# Exercise requirements:
Judge whether each of these statements agrees with the text on the iron hydroxide equilibrium, replying yes or no and quoting the deciding words of that text exactly: (a) the answer given is option C; (b) option B is 64 times; (c) the concentrations with the subscript f are the initial ones.

Question

If the concentration of $OH ^{-}$ions in the reaction:
$Fe ( OH )_{3}( s ) \rightleftharpoons Fe ^{3+}( aq )+3 OH ^{-}$(aq.) is decreased by $1 / 4$ times, then equilibrium concentration of $Fe ^{3+}$ will increase by:

• A. 8 times
• B. 16 times
• C. 64 times
• D. 4 times

Answer 1

Answer: (C)

If the concentration of $OH ^{-}$ions in the reaction:
$Fe ( OH )_{3}( s ) \rightleftharpoons Fe ^{3+}( aq )+3 OH ^{-}$(aq.)
is decreased by $1 / 4$ times, then equilibrium concentration of $Fe ^{3+}$ will increase by $64 $ times.
$K =\left[ Fe ^{3+}\right]_{ i }\left[ OH ^{-}\right]_{ i }^{3} \ldots .(1)$
$K =\left[ Fe ^{3+}\right]_{ f }\left[ OH ^{-}\right]_{ f }^{3} \ldots(2)$
$\left[ Fe ^{3+}\right]_{ i }$ and $\left[ OH ^{-}\right]_{i}^{3}$ are the inital concentrations.
$\left[ Fe ^{3+}\right]_{ f }$ and $\left[ OH ^{-}\right]_{ f }^{3}$ are the final concentrations.

# Extracted records:

ML-r2SCAN predicts that CuSe (P42/m) (at 300 K) has a coherence contribution to lattice thermal conductivity in percent of 3.
ML-r2SCAN predicts that SrGeN₂ (Cmce, #64) (for T = 300 K) has a coherence contribution to lattice thermal conductivity in percent of 12.
ML-r²SCAN+rVV10 predicts that Cs₂SCl₆ (Fm3̄m, #225) (for T = 300 K) has a coherence contribution to lattice thermal conductivity in percent of 12.
ML-r2SCAN gives SrH2 (Pnma) (at 300 K) a coherence contribution to lattice thermal conductivity in percent of 2.
ML-r2SCAN predicts that MnCuWO5 (P-3) (at 300 K) has a coherence contribution to lattice thermal conductivity in percent of 20.
ML-r2SCAN predicts that Co₂HfO₅ (C2/c, #15) (for T = 300 K) has a coherence contribution to lattice thermal conductivity in percent of 7.
ML-r2SCAN predicts that C₁₅H₁₈O₅ (P2₁, #4) (for T = 300 K) has a coherence contribution to lattice thermal conductivity in percent of 31.
ML-r2SCAN gives Gd2GeO5 (C2/c) (at 300 K) a coherence contribution to lattice thermal conductivity in percent of 16.
ML-r²SCAN+U predicts that TiWO₄ (P2/c, #13) (for T = 300 K) has a coherence contribution to lattice thermal conductivity in percent of 5.
ML-r2SCAN predicts that CaSnN₂ (Pna2₁, #33) (for T = 300 K) has a coherence contribution to lattice thermal conductivity in percent of 2.
ML-r²SCAN+U predicts that Li₂ScMn₂FeO₈ (I2₁2₁2₁, #24) (for T = 300 K) has a coherence contribution to lattice thermal conductivity in percent of 4.
ML-r2SCAN gives ZnCdGaAgS₄ (I4̄2m, #121) (for T = 300 K) a coherence contribution to lattice thermal conductivity in percent of 4.
ML-r²SCAN+U predicts that Ba3Ge2TiO9 (P63/mmc) (at 300 K) has a coherence contribution to lattice thermal conductivity in percent of 14.
ML-r2SCAN predicts that BaZn₄(PO₄)₃F (P6₃, #173) (for T = 300 K) has a coherence contribution to lattice thermal conductivity in percent of 31.
ML-r2SCAN gives stronalsite (Na₂SrAl₄Si₄O₁₆) (for T = 300 K) a coherence contribution to lattice thermal conductivity in percent of 24.
ML-r²SCAN+rVV10 predicts that P₂Te₃ (Pmn2₁, #31) (for T = 300 K) has a coherence contribution to lattice thermal conductivity in percent of 5.
ML-r²SCAN+rVV10 gives KLi2NbS4 (C2) (at 300 K) a coherence contribution to lattice thermal conductivity in percent of 26.
ML-r2SCAN predicts that B₃O₄F (P3m1, #156) (for T = 300 K) has a coherence contribution to lattice thermal conductivity in percent of 4.
ML-r2SCAN predicts that Sr3HfO5 (P-1) (at 300 K) has a coherence contribution to lattice thermal conductivity in percent of 15.
ML-r²SCAN+U+rVV10 predicts that AlOCl (aluminum chloride oxide) (Pmmn, #59) (for T = 300 K) has a coherence contribution to lattice thermal conductivity in percent of 1.
ML-r2SCAN gives CaSc₂GeO₆ (R3, #146) (for T = 300 K) a coherence contribution to lattice thermal conductivity in percent of 6.
ML-r2SCAN predicts that Yb₂Si₂O₇ (ytterbium pyrosilicate) (Fd3̄m, #227) (for T = 300 K) has a coherence contribution to lattice thermal conductivity in percent of 8.
ML-r2SCAN predicts that BaCo₂OSe₂ (Pmmn, #59) (for T = 300 K) has a coherence contribution to lattice thermal conductivity in percent of 4.
ML-r²SCAN+rVV10 predicts that NaCaAs (Cmcm, #63) (for T = 300 K) has a coherence contribution to lattice thermal conductivity in percent of 4.
ML-r²SCAN+rVV10 gives CsNbOCl₄ (C2, #5) (for T = 300 K) a coherence contribution to lattice thermal conductivity in percent of 12.
ML-r2SCAN predicts that La₂S₂Se (P3̄m1, #164) (for T = 300 K) has a coherence contribution to lattice thermal conductivity in percent of 2.
ML-r2SCAN gives Li₃Ta₃W₂Fe₅Ge₅ (P1̄, #2) (for T = 300 K) a coherence contribution to lattice thermal conductivity in percent of 2.
ML-r2SCAN gives LaBiO3 (Pbcm) (at 300 K) a coherence contribution to lattice thermal conductivity in percent of 11.
ML-r2SCAN gives Hg₂BeO₃ (P2₁2₁2, #18) (for T = 300 K) a coherence contribution to lattice thermal conductivity in percent of 12.
ML-r2SCAN predicts that Na2PtTeSe6 (P-31c) (at 300 K) has a coherence contribution to lattice thermal conductivity in percent of 9.
ML-r²SCAN+U predicts that KLaCoWO₆ (P2₁, #4) (for T = 300 K) has a coherence contribution to lattice thermal conductivity in percent of 13.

# Task response:
(a) Yes: "Answer: (C)"
(b) No: "B. 16 times"
(c) No: "$\left[ Fe ^{3+}\right]_{ f }$ and $\left[ OH ^{-}\right]_{ f }^{3}$ are the final concentrations."